The best and all the rest
This internal mantra seems innocuous enough. Except that it’s a shortsighted and unsustainable way to run your business. Not every client has paid the price of a first-class seat in your organization, and your organization doesn’t have the human or economic resources to lavish first-class service on clients who only paid a coach price.
This isn’t to say that some clients should be coddled and some ignored; every client deserves a basic level of polite, attentive service. Just remember there is a large gulf between your firm’s very best customers and those who are paying you to complete a project. The former likely view what you do as a growth driver; the latter regard it as a service.

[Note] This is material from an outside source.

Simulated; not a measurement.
{"series": "RhH(PF3)2* → RhH(PF3)* + PF3*, on the clean faces of conductors", "what_changes": "the face", "about": "These values are gathered from the members' own records, and the series may have further members that aren't given here. A pair of members is compared in the methods that have both. The methods disagree on it if two put it in opposite orders, each by more than any stated margin, and it's otherwise too close to tell if one is within that margin. Signs are counted likewise. A percentage is null where the mean size is within the margin. Agreement between methods doesn't show that they're right.", "quantities": [{"quantity": "the reaction's energy, in eV", "methods_and_checks": ["Plane-wave PAW DFT. rev-vdW-DF2 made the structures and vibrations, from starts that learned potentials proposed, and r²SCAN+rVV10, optB88-vdW and RPBE are single points on those structures. optB88-vdW is close kin to rev-vdW-DF2, so their agreement shows little, and RPBE has no dispersion, so it binds large fragments too weakly. A star marks what is adsorbed. Each fragment is alone in its cell on a clean face, where a film that grows is crowded and rough. Energies are electronic, with no zero-point energy unless they say so. Against 9 binding energies of H, O and small molecules on Ru, Rh and Ir, derived from measurements, the mean absolute error was 0.33 eV (29% of the mean size) in rev-vdW-DF2, 0.49 (43%) in r²SCAN+rVV10, 0.33 (29%) in optB88-vdW and 0.29 (25%) in RPBE. In rev-vdW-DF2, all of them were too strong. RPBE's error is mostly that of NH₃ and two alkanes, which it binds too weakly or not at all. In rev-vdW-DF2, 7 differences between them of over 0.2 eV (0.61 on average) were 25% off, and 100% had the right sign. So rev-vdW-DF2 missed our pass mark (0.2 eV and 25%, with differences under 50% off and 85% right in sign). Trends between faces are barely tested. No measured case had a halogen, a precursor or a large ligand, or was on Mo or a compound. In all 26 whole reactions that were checked against tabulated enthalpies (of metal halides, carbonyls and RuO₄), all four methods put the way from the gaseous precursor to the film too far uphill, by a mean 1.6 to 1.9 eV a molecule (47% to 57% of the mean size). Their spread doesn't show this error, and how it's shared among the steps is unknown."], "members": [{"member": "MnP-type RhSi(011)", "rev-vdW-DF2": 0.26, "r²SCAN+rVV10": 0.39, "optB88-vdW": 0.28, "RPBE": 0.48}, {"member": "Rh(111)", "note": "RhH(PF3)2* has a ligand that touches its Rh only by another atom than the usual P, which is 3.41 Å away. RhH(PF3)* has a ligand that touches its Rh only by another atom than the usual P, which is 3.36 Å away.", "rev-vdW-DF2": -0.18, "r²SCAN+rVV10": -0.29, "optB88-vdW": -0.16, "RPBE": -0.08}, {"member": "RhAl(110)", "rev-vdW-DF2": -0.45, "r²SCAN+rVV10": -0.53, "optB88-vdW": -0.42, "RPBE": -0.42}], "agreement": {"margin": 0.05, "all methods but RPBE": {"on_each_member's_sign": {"agree": 3, "disagree": 0}, "on_each_pair's_order": {"agree": 3, "disagree": 0}}, "all methods": {"on_each_member's_sign": {"agree": 3, "disagree": 0}, "on_each_pair's_order": {"agree": 3, "disagree": 0}}, "r²SCAN+rVV10 against rev-vdW-DF2": {"on_each_member's_sign": {"agree": 3, "disagree": 0}, "on_each_pair's_order": {"agree": 3, "disagree": 0}, "mean_difference": -0.02, "mean_absolute_difference_as_percent_of_the_mean_size": 36.0, "mean_absolute_difference_in_changes_between_members_as_percent_of_their_mean_size": 33.8}, "optB88-vdW against rev-vdW-DF2": {"on_each_member's_sign": {"agree": 3, "disagree": 0}, "on_each_pair's_order": {"agree": 3, "disagree": 0}, "mean_difference": 0.0233, "mean_absolute_difference_as_percent_of_the_mean_size": 7.9, "mean_absolute_difference_in_changes_between_members_as_percent_of_their_mean_size": 1.4}, "RPBE against rev-vdW-DF2": {"on_each_member's_sign": {"agree": 3, "disagree": 0}, "on_each_pair's_order": {"agree": 3, "disagree": 0}, "mean_difference": 0.117, "mean_absolute_difference_as_percent_of_the_mean_size": 39.3, "mean_absolute_difference_in_changes_between_members_as_percent_of_their_mean_size": 26.8}}}, {"quantity": "the barrier, as the rise from the reactants to the highest of them, the top and the products, in eV", "methods_and_checks": ["Plane-wave PAW DFT. rev-vdW-DF2 made the structures and vibrations, from starts that learned potentials proposed, and r²SCAN+rVV10, optB88-vdW and RPBE are single points on those structures. optB88-vdW is close kin to rev-vdW-DF2, so their agreement shows little, and RPBE has no dispersion, so it binds large fragments too weakly. A star marks what is adsorbed. Each fragment is alone in its cell on a clean face, where a film that grows is crowded and rough. Energies are electronic, with no zero-point energy unless they say so. Against 15 barriers of small molecules on Ru, Rh, Ir and NiAl, derived from measurements (three are those of functionals that match molecular beams, one of them RPBE), the mean absolute error was 0.41 eV (46% of the mean size) in rev-vdW-DF2, 0.50 (55%) in r²SCAN+rVV10, 0.35 (39%) in optB88-vdW and 0.16 (18%) in RPBE. On average rev-vdW-DF2 put the 7 from the gas 0.56 eV (77%) too low, the 5 splittings on the surface 0.29 eV (31%) too low and the 3 recombinations 0.28 eV (22%) too high. In rev-vdW-DF2, 29 differences between them of over 0.2 eV (0.87 on average) were 58% off, and 86% had the right sign. So rev-vdW-DF2 missed our pass mark (0.2 eV and 25%, with differences under 50% off and 85% right in sign). RPBE met it. Trends between faces are barely tested. No measured case had a halogen, a precursor or a large ligand, or was on Mo or a silicide. In all 26 whole reactions that were checked against tabulated enthalpies (of metal halides, carbonyls and RuO₄), all four methods put the way from the gaseous precursor to the film too far uphill, by a mean 1.6 to 1.9 eV a molecule (47% to 57% of the mean size). Their spread doesn't show this error, and how it's shared among the steps is unknown."], "members": [{"member": "MnP-type RhSi(011)", "rev-vdW-DF2": 1.31, "r²SCAN+rVV10": 1.49, "optB88-vdW": 1.25, "RPBE": 1.36}, {"member": "Rh(111)", "note": "The Rh–F distance is already 2.51 Å in the minimum before this saddle, as such a bond is stretched in the reactant too. RhH(PF3)2* has a ligand that touches its Rh only by another atom than the usual P, which is 3.41 Å away. RhH(PF3)* has a ligand that touches its Rh only by another atom than the usual P, which is 3.36 Å away.", "rev-vdW-DF2": 0.1, "r²SCAN+rVV10": 0.15, "optB88-vdW": 0.1, "RPBE": 0.06}, {"member": "RhAl(110)", "note": "On the lowest proposed path DFT found no saddle, and its start relaxed straight to the products.", "rev-vdW-DF2": 0.64, "r²SCAN+rVV10": 0.62, "optB88-vdW": 0.66, "RPBE": 0.67}], "agreement": {"margin": 0.05, "all methods but RPBE": {"on_each_member's_sign": {"agree": 3, "disagree": 0}, "on_each_pair's_order": {"agree": 3, "disagree": 0}}, "all methods": {"on_each_member's_sign": {"agree": 3, "disagree": 0}, "on_each_pair's_order": {"agree": 3, "disagree": 0}}, "r²SCAN+rVV10 against rev-vdW-DF2": {"on_each_member's_sign": {"agree": 3, "disagree": 0}, "on_each_pair's_order": {"agree": 3, "disagree": 0}, "mean_difference": 0.07, "mean_absolute_difference_as_percent_of_the_mean_size": 12.2, "mean_absolute_difference_in_changes_between_members_as_percent_of_their_mean_size": 16.5}, "optB88-vdW against rev-vdW-DF2": {"on_each_member's_sign": {"agree": 3, "disagree": 0}, "on_each_pair's_order": {"agree": 3, "disagree": 0}, "mean_difference": -0.0133, "mean_absolute_difference_as_percent_of_the_mean_size": 3.9, "mean_absolute_difference_in_changes_between_members_as_percent_of_their_mean_size": 6.6}, "RPBE against rev-vdW-DF2": {"on_each_member's_sign": {"agree": 3, "disagree": 0}, "on_each_pair's_order": {"agree": 3, "disagree": 0}, "mean_difference": 0.0133, "mean_absolute_difference_as_percent_of_the_mean_size": 5.9, "mean_absolute_difference_in_changes_between_members_as_percent_of_their_mean_size": 7.4}}}]}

In the airline business, first-class customers are much more likely to be repeat customers. They’re frequent travelers who value the loyalty program and don’t mind spending a little more money to get a better seat, a better meal, and priority boarding. Even Southwest Airlines, arguably the creator of the discount airline business, now offers the equivalent of a business class ticket that allows customers to board first and improve their odds of getting a good seat and adequate luggage space.
Not every client is created equal
The practical application of this concept for professional service firms starts with segmenting your market. Market segmentation has been practiced by most businesses dating back to the Bronze Age, when enterprising traders segmented trade routes based on geography and local tastes and customs. As trade grew in sophistication, one of the main objectives of market segmentation was to enable sellers to distinguish between favored high-value customers and unexceptional one-time purchasers. The storefronts of some 17th-century retailers featured a window opening onto the street that allowed the sale of common goods to common people without inviting them inside the store. At the same time, wealthier customers were invited to a back room of the store that displayed a showcase of the retailer’s best goods.
Unfortunately, most professional firms largely bypass the foundational practice of market segmentation and simply lump all clients together on the same alphabetical list. When a new client appears on the horizon, the internal discussion usually revolves around “Which team has capacity” rather than “What level of expertise and attention does this client require?”
The point here isn’t just to segment clients based on the size of their budget. Even the most basic segmentation strategies should consider:
Industry segmentation, meaning the business sector or industry classification of the client organization.
Needs-based segmentation, which identifies and predicts the types of professional services needed by the company. This can best be answered by probing the question "What are the types of problems this company is trying to solve?"
Firmographic segmentation, including such factors as company size (revenues), budgets for professional services, etc.
Geographic segmentation, which looks at the location of company headquarters, number and location of offices, outlets, or sales channels, languages involved, etc.
Attitudinal segmentation, which considers company management’s views about the role of professional services.
Behavioral segmentation, including the number of similar providers of professional services, the average length of relationships with professional firms, etc.
Using the above factors and more, one company grouped prospective clients into five buckets: Price Fighters, Range Buyers, Delivery Buyers, Quality Fanatics, and Traditionalists. To optimize the way you work with these different types of clients, each segment needs to be approached quite differently — especially when it comes to pricing and project management.
”Where would you like to sit on our plane?”
Once you’ve identified the segment in which a prospective client belongs, you can develop several different “program levels” for your client’s consideration. These program options feature different levels of outputs (deliverables), but also different grades of day-to-day service. For example, your economy Option C might feature, “Direct access to client service and project managers during regular business hours via phone and email,” whereas your deluxe Option A would also include “On-demand access to the top leaders in the firm for advice and counsel.”
Other variables in constructing different program levels can include:
- Involvement in the development of strategy vs. fulfilling an existing brief
- Peak vs. off-peak execution and implementation
- Start-to-finish involvement vs. hand-offs to internal resources
- Short- vs. longer-term completion date
- Degree of sell-in meetings and presentations to client management
- Access to specialized resources and services
- Access to digital assets and archives
- Degree of competitive monitoring
- Degree of reporting and record keeping
- Degree of analysis and results measurement
Whether we're talking about an airline or an advertising agency, consider the economic consequences of providing first-class services and resources to every single customer regardless of where they sit on the customer spectrum. Besides being an untenable model that will burn through revenue without producing profits, it will burn through the patience and goodwill of your staff as well.